NOTES

1

I want to thank Dell Hymes for giving me the whole idea of reading prose this way—though of course he bears no responsibility for my extensions and misuses. His work with the written version of oral narrative is stunning in its revelation of complex, conscious, formal pattern in Native American narratives long considered “artless,” “primitive,” etc.

1

The previous printing of this work contained incorrect statistics and conclusions concerning the gender balance of the Newbery Award. I apologise for the misinformation.

1

And, of course, by reading stories.
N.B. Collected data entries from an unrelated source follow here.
Simulation summary

CuNa$_{2}$Sb (#194); rev-vdW-DF2; total magnetic moment per atom 0.00 μB per atom
BeCo$_{3}$U$_{2}$ (#194); PBEsol; total magnetic moment per atom 0.00 μB per atom
ordered Mg$_{0.5}$Hg$_{0.5}$SnP$_{2}$ (#82); r2SCAN+rVV10; total magnetic moment per atom 0.00 μB per atom
Th$_{2}$La$_{3}$Ge$_{3}$ (#193); r2SCAN; total magnetic moment per atom 0.31 μB per atom
ruthenia (#122); r2SCAN; total magnetic moment per atom 0.00 μB per atom
RbGaSe3 (Cc); r2SCAN+rVV10; total magnetic moment per atom 0.00 μB per atom
CoCu$_{11}$Sr$_{3}$RbO$_{16}$ (#8); HSE06; total magnetic moment per atom 0.09 μB per atom
ordered Rb$_{0.5}$Na$_{0.25}$Li$_{0.25}$Sr$_{0.125}$Ca$_{0.875}$I$_{3}$ (#1); r2SCAN+rVV10; total magnetic moment per atom 0.00 μB per atom
Pt$_{6}$YLaRb (#164); r2SCAN; total magnetic moment per atom 0.00 μB per atom
Sc$_{6}$B$_{8}$NF (#156); PBEsol; total magnetic moment per atom 0.00 μB per atom
V$_{2}$Ni$_{6}$O$_{9}$ (#163); PBE0; total magnetic moment per atom 0.00 μB per atom
Pd$_{6}$LaCa (#123); BEEF-vdW; total magnetic moment per atom 0.00 μB per atom
Ag2CuAsO4 (P1); r2SCAN+rVV10; total magnetic moment per atom 0.00 μB per atom
PtLaSi (#109); r2SCAN; total magnetic moment per atom 0.00 μB per atom
ordered Ba$_{0.5}$Sr$_{0.5}$HfO$_{3}$ (#123); r2SCAN; total magnetic moment per atom 0.00 μB per atom
tantalum tetratelluride (#130); r2SCAN+rVV10; total magnetic moment per atom 0.00 μB per atom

Reading—reading stories other writers wrote, reading voraciously but judgmentally, reading the best there is and learning from it how well, and how differently, stories can be told—this is so essential to being a writer that I tend to forget to mention it; so here it is in a footnote.

2

For example, read War and Peace. (If you have not read War and Peace, what are you waiting for?) The greatest of all novels is interrupted now and then by the voice of Count Tolstoy, telling us what we ought to think about history, great men, the Russian soul, and other matters. His opinions are far more interesting, convincing, and persuasive as we unconsciously absorb them from the story than when they appear as lectures. Tolstoy was a supremely and deservedly self-confident writer, and much of the power and beauty of his book lies his perfect trust in his characters. They do what they must do, and all they must do: and it is enough. But the earnestness of his convictions seem to have weakened his confidence in his power to embody those ideas in his story; and those failures of trust are the only dull and unconvincing portions of the greatest of all novels.

1

I use the verb “to write” here to mean writing literary and/or commercially salable prose. Writing in the sense of how to compose a sentence, why and how to punctuate, etc., can indeed be taught and learned—usually, or at least hopefully, in grade school and high school. It is definitely a prerequisite to writing in the other sense; yet some people come to writing workshops without these skills. They believe that art does not need craft. They are mistaken.